/couchdbkit-aggregate

aggregate reduce views for couchdbkit

Primary LanguagePython

Couchdbkit aggregate views

When writing a CouchDB view, one way you might try to structure your map.js is to emit an associative array of calculated fields:

emit([doc.user_id, doc.created_at], {foo: 1, bar: 0})

With some work, you can create a reduce.js that sums the values for each field across all documents, or maybe something a little harder, like finding the mean. But if you suddenly need to do something for one field that can't be done in a CouchDB reduction, like find the median, this approach fails.

A good way to handle that is to instead do:

emit(["foo", doc.user_id, doc.created_at], 1);
emit(["bar", doc.user_id, doc.created_at], 0);

That way you can do a CouchDB reduction using the builtin _stats, _count, or _sum views for fields where you want the sum, mean, etc. and a slower in-application reduction for fields where you need something more.

In addition, sometimes you want to have some documents not included in the calculation, but only for one field, such as when a field involves calculations related to time and you want to exclude documents that aren't old enough to have a determined value for that field.

Then you could do:

emit(["bar", doc.user_id, doc.created_at, doc.some_date], 0);

And add another value to your startkey and endkey.

This module attempts to hide some of this complexity by letting you define a reduce view by doing this in map.js:

//!code util/emit_array.js
data = {
    foo: 1,
    bar: 0,
    spam: [1, 1, 2]  // will each be emitted as separate values
};
emit_array([doc.user_id], [doc.created_at], data, {bar: doc.some_date});

and this in Python:

from couchdb_aggregate import fn

class MyView(AggregateView):
    foo = KeyView('foo')  # default reduce is built-in couchdb sum
    foo_mean = KeyView('foo', reduce_fn=fn.mean) # using fast _stats view
    fifth_smallest_foo = KeyView('foo,
        reduce_fn=lambda values: sorted(values)[4])
    bar = KeyView('bar', endkey_fn=lambda: today - 4)

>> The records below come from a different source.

Estimates, from a fitted model

Columns: ML-estimated Debye temperature Θ_D [K]; ML-estimated thermal conductivity λ [W/(m K)]; ML-estimated T_m [K]; ML-estimated formation enthalpy [eV/at.]; ML-estimated highest phonon frequency [cm⁻¹]
SAlNi2: 333 17.3 1312 -0.64 390
LuFe0.96Ni1.04B2 (I4/mmm): 431 21.5 1683 -0.53 650
Mn2SbNi: 276 13.7 1294 -0.24 240
Sr2CuTe0.26W0.74O6: 374 2.28 1881 -2.43 850
Ni6Ti6C (Fd-3m): 436 3.64 1632 -0.48 570
Zr4Pt2O: 204 2.28 1994 -1.55 400
EuSbO: 224 2.62 1584 -2.17 380
Gd3Pb13Ni4: 161 15.5 954 -0.27 170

result = MyView.view([[user_id1], [user_id2], ...]
                     startkey=[begin_date],
                     endkey=[end_date]
                     db=my_database,
                     couch_view='app/view')

print result
# [ {'foo': sum of foo for user_id1,
     'foo_mean': average foo,
     'bar': sum of bar, but only where doc.some_date < today - 4},
    ...
  ]

The KeyView constructor accepts db and couch_view arguments as well, so you can pull data from multiple views or databases into one combined view if you want.

This module was developed to make it easier to write simple reports for CommCare HQ by using the [BasicTabularReport][2] class, which is a thin wrapper that maps AggregateViews and KeyViews to Reports and Columns and allows you to define additional views that take in the same keys but get their data from somewhere other than the database. See this HSPH report for an example.